I want to be very clear about scope. Today is about building intuition. You should walk away from this module understanding what quantization is, why it matters, and what the basic trade-offs look like. You do not need to know how to implement it yet. In Week 5, we will get hands-on. You will take a model you have trained and quantize it using real tools. You will measure the impact on your F1 scores and accuracy. You will compare inference latency. And you will learn about more sophisticated approaches like dynamic quantization and quantization-aware training. But all of that will make much more sense if you come in with the conceptual foundation we are building right now.
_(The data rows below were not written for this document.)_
First-principles data

Formula; Space group; System; Functional; Remark; Result; experimental value
ErTiGe; P4/nmm, tetragonal; -; HSE06; -; "density of states within about 0.2 eV of the Fermi energy 1.256 states/eV per atom; spin polarisation near the Fermi level -84.71 %; largest on-site spin moment 2.509 μ_B"; ordered moment 8.6 μB (for Er, give or take 0.2, at 2 K, by neutron diffraction, on a powder)
NiCu2Al2; -; (0001) slab, about 10 Å thick, orientation given in the ordered crystal's axes, with magnesium in place of the outermost aluminum; WC; -; density of states within about 0.2 eV of the Fermi energy 0.621 states/eV per atom; -
Ag5BiTe6 (010) surface; C2/m, monoclinic; film thickness 12.4 Å; r²SCAN+SOC; -; density of states within about 0.2 eV of the Fermi energy 0.585 states/eV per atom; -
GeSiCSn (100) surface; Pmm2, orthorhombic; film thickness 5.4 Å; HSE06; -; density of states within about 0.2 eV of the Fermi energy 0.339 states/eV per atom; -
MgFe6Ge6 (10-11) surface; P6/mmm, hexagonal; film thickness 11.3 Å; PBEsol; -; "density of states within about 0.2 eV of the Fermi energy 0.768 states/eV per atom; spin polarisation near the Fermi level -28.80 %; largest on-site spin moment 1.807 μ_B"; -
IrCo; P-6m2; (11-20) surface, 6.6 Å film; HISS; -; "density of states within about 0.2 eV of the Fermi energy 0.258 states/eV per atom; spin polarisation near the Fermi level 19.29 %; largest on-site spin moment 2.373 μ_B"; -
BaCaCu2Si2; P-3m1; (11-20) surface, 6.1 Å film; LDA; -; density of states within about 0.2 eV of the Fermi energy 0.782 states/eV per atom; -
MgZrPd2 (110) surface; Fm-3m, cubic; film thickness 11.4 Å; r²SCAN+D3(BJ)-ATM; -; density of states within about 0.2 eV of the Fermi energy 0.680 states/eV per atom; -
Rh2Pd; I4/mmm, tetragonal; -; BLYP; -; "density of states within about 0.2 eV of the Fermi energy 1.808 states/eV per atom; mean Fermi speed 3.295 10⁵ m/s"; -
Hf2WTiO8; Imm2; (100) surface, 10.0 Å film; r2SCAN; -; density of states within about 0.2 eV of the Fermi energy 0.170 states/eV per atom; -
PtAg2 (001) surface; P2/m, monoclinic; film thickness 12.3 Å; MS-B86bl; -; density of states within about 0.2 eV of the Fermi energy 0.407 states/eV per atom; -
Ni4ZnO5; -; (001) slab, thickness ≈ 7 Å, indexed as {110} in the underlying cubic cell; PBEsol+SOC; not the ground state; "density of states within about 0.2 eV of the Fermi energy 0.670 states/eV per atom; largest on-site spin moment 1.283 μ_B; maximum magnitude of the site-projected orbital moment 0.168 μ_B"; -
TaAlSi (0001) surface; P3212, trigonal; film thickness 6.7 Å; MS-B86bl; -; density of states within about 0.2 eV of the Fermi energy 0.647 states/eV per atom; -
LaCoPdP2; -; (110) slab, approximately 8 Å in thickness, {100}-oriented with respect to the parent tetragonal axes; HISS; -; density of states within about 0.2 eV of the Fermi energy 0.403 states/eV per atom; -
Pu2Ni2Sn (100) surface; P4/mbm, tetragonal; film thickness 10.6 Å; PBEsol; not the ground state; "density of states within about 0.2 eV of the Fermi energy 3.300 states/eV per atom; spin polarisation near the Fermi level 86.61 %; largest on-site spin moment 4.960 μ_B"; -
ScZrBi; -; (001) slab, thickness: approx. 8 Å, indexing: ordered cell; optB88-vdW; -; density of states within about 0.2 eV of the Fermi energy 0.963 states/eV per atom; -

Let me leave you with the key points. First, model weights are just numbers, and the format you store them in is a choice. Second, that choice has massive implications for model size — going from FP32 to INT8 gives you a 4x reduction. Third, this is not free — you are trading numerical precision for efficiency, just like JPEG compression trades image fidelity for file size. Fourth, and this is critical — you must measure the impact. Do not just quantize and ship. Run your evaluation suite and confirm that the quality degradation is acceptable for your use case. And finally, remember that the best model in the world is useless if you cannot deploy it within your resource constraints. Quantization is one of the key tools that bridges the gap between research and production. See you in the notebook.